There's no limit to how much control you put on it - you could have, if you wanted, individual control of bedroom temperature, with the addition of stats and zone valves for each room, but that's a bit overkill. I've never tried a thermostatic valve on the input to a room UFH, but I see no reason why it wouldn't work - just a question of mounting the valve with an input pipe to and from it.

It's a very effective system and perfectly suited to lower-temp inputs like ground heat recovery or solar heat banks, but running it off an oil or gas boiler can be expensive - not that it needs to be pricey, just that it can be.

I'm thinking of one I did a couple of years ago - 60sqM of UFH in a barn conversion - cost an arm and leg to run over the winter, but the owner was pushing 90 and felt the cold. It was a beautiful job, but there was nothing I could do if he insisted on having it on all the time. Besides, the old bugger was loaded and could well afford it.

Reply to
Grimly Curmudgeon

No normal really.

You can do it anyway you want.

Reply to
The Natural Philosopher

A Keston Qudos boiler with integral outside weather compensation can be used. Have a primary loop top the manifold(s). Have a high limit stat on this loop, set to 55C to protect the UFH pipes. Then set the weather compensator curve to give no more than 50C max and the system runs itself. The Keston has a directly attached cylinder stat that will run the boiler to maximum temperature when DHW is called. A three-way "divertor" valve should be used to divert the water from the boiler to the rapid heat recovery coil cylinder, or DHW heat bank, preferably a direct model. Also Keston make a combi version of the boiler. So when DHW is called no heat to the UFH and instant DHW at the taps. then it reverts back to the UFH when taps are off.

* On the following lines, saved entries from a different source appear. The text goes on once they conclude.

Simulation summary

compound, space group, functional, remark, top optical phonon [cm-1], measured
thulium phosphate (TmPO4), I4_1/amd, rev-vdW-DF2, without LO-TO splitting, 1035, "highest zone-centre phonon = 1061 cm⁻¹ (295 K, micro-Raman)"
spinel zinc thiochromite, Fd-3m, optB86b-vdW, without LO-TO splitting, 382, -
calcite-type FeBO3, R-3c, PBEsol, without LO-TO splitting, 1185, -
alpha-sodium thiophosphate, -, "PET-OMat, harmonic, on a structure that the potential relaxed and DFT didn't", without LO-TO splitting, 537, "highest zone-centre phonon = 570 cm⁻¹ (powder, 100 K, Raman)"
neodymium vanadate (NdVO4), I4_1/amd, r²SCAN+rVV10, without LO-TO splitting, 905, "highest zone-centre phonon = 871 cm⁻¹ (zircon, single crystal, 298 K, A1g, highest Raman-active mode)"
orthorhombic potassium thioantimonate, -, revPBE, without LO-TO splitting, 358, "highest zone-centre phonon = 390 cm⁻¹ (powder, Raman)"
perovskite potassium copper fluoride, I4/mcm, optB86b-vdW, without LO-TO splitting, 466, -
cuprous chromite (CuCrO2), R-3m, vdW-DF3-opt2, without LO-TO splitting, 672, "highest zone-centre phonon = 702.7 cm⁻¹ (3-layer polytype, powder, Raman)"
zinc-blende indium phosphide, -, r²SCANh, without LO-TO splitting, 300, "highest zone-centre phonon = 308.2 cm⁻¹ (zincblende, 4.2 K, quoted from earlier work)"
alpha-KHF2, I4/mcm, HSEsol, without LO-TO splitting, 1494, highest zone-centre phonon = 1450 cm⁻¹ (infrared absorption between 90 and 293 K)
sulvanite Cu3VS4, -, PBE, without LO-TO splitting, 436, -
rubidium chlorate (RbClO3), R3m, "r²SCAN, harmonic", without LO-TO splitting, 945, -
cubic copper nitride, -, optB88-vdW, without LO-TO splitting, 634, "Cu3N (cubic anti-ReO3, Pm-3m): highest zone-centre phonon = 629.1 cm⁻¹ (film, FTIR reflectivity and transmissivity)"
potassium triniobate (KNb3O8), Cmcm, revPBE+D3, without LO-TO splitting, 972, -
B1 lead selenide, -, revTPSS, without LO-TO splitting, 54, zone-centre TO phonon = 44 cm⁻¹ (300 K)
rock-salt cadmium oxide, -, r²SCANh, without LO-TO splitting, 267, "highest zone-centre phonon = 262 cm⁻¹ (rocksalt, infrared measurements)"
β-lead fluoride, -, PBE+D3, without LO-TO splitting, 245, "highest zone-centre phonon = 257 cm⁻¹ (300 K, Raman scattering)"
ZnWO4, P2/c, r²SCAN+D4, without LO-TO splitting, 906, highest zone-centre phonon = 906 cm⁻¹ (Raman spectroscopy)
pyrophanite (MnTiO3), R-3, optB86b-vdW, without LO-TO splitting, 630, "highest zone-centre phonon = 684 cm⁻¹ (ilmenite, ceramic, 300 K, Raman spectroscopy)"
zinc-blende HgSe, F-43m, vdW-DF2, without LO-TO splitting, 96, highest zone-centre phonon = 132 cm⁻¹ (far-infrared reflectivity)
inverse spinel NiFe2O4, Imma, PBE+D3, D3 may have made this false; without LO-TO splitting, 614, "NiFe2O4 (inverse spinel, Fd-3m): highest zone-centre phonon = 704 cm⁻¹ (single crystal, 300 K, polarized Raman spectroscopy)"
geikielite (MgTiO3), R-3, r²SCAN+rVV10, without LO-TO splitting, 721, "highest zone-centre phonon = 714 cm⁻¹ (powder, 293 K, Raman spectroscopy)"
CsCl-type cesium bromide, -, rev-vdW-DF2, without LO-TO splitting, 74, highest zone-centre phonon = 76.39 cm⁻¹ (measured phonon dispersion)
rock-salt lead telluride, -, r²SCAN+D4, without LO-TO splitting, 27, "highest zone-centre phonon = 25.81 cm⁻¹ (rocksalt, single crystal, 100 K, inelastic neutron scattering)"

The great thing about this system is that no blending valves need be at the manifold(s). The manifolds can be made up of cheap 2-port zone valves operated by local room stats. Or no zone valves at all and a central room stat or sensor) that modulates teh boiler (UFH) temperature down, or boiler off. Only one pump is needed. It is a very cheap and effective system. The weather compensator on the boiler ensures the right UFH temperature. Centrral romm temperature control or individual room or zone control.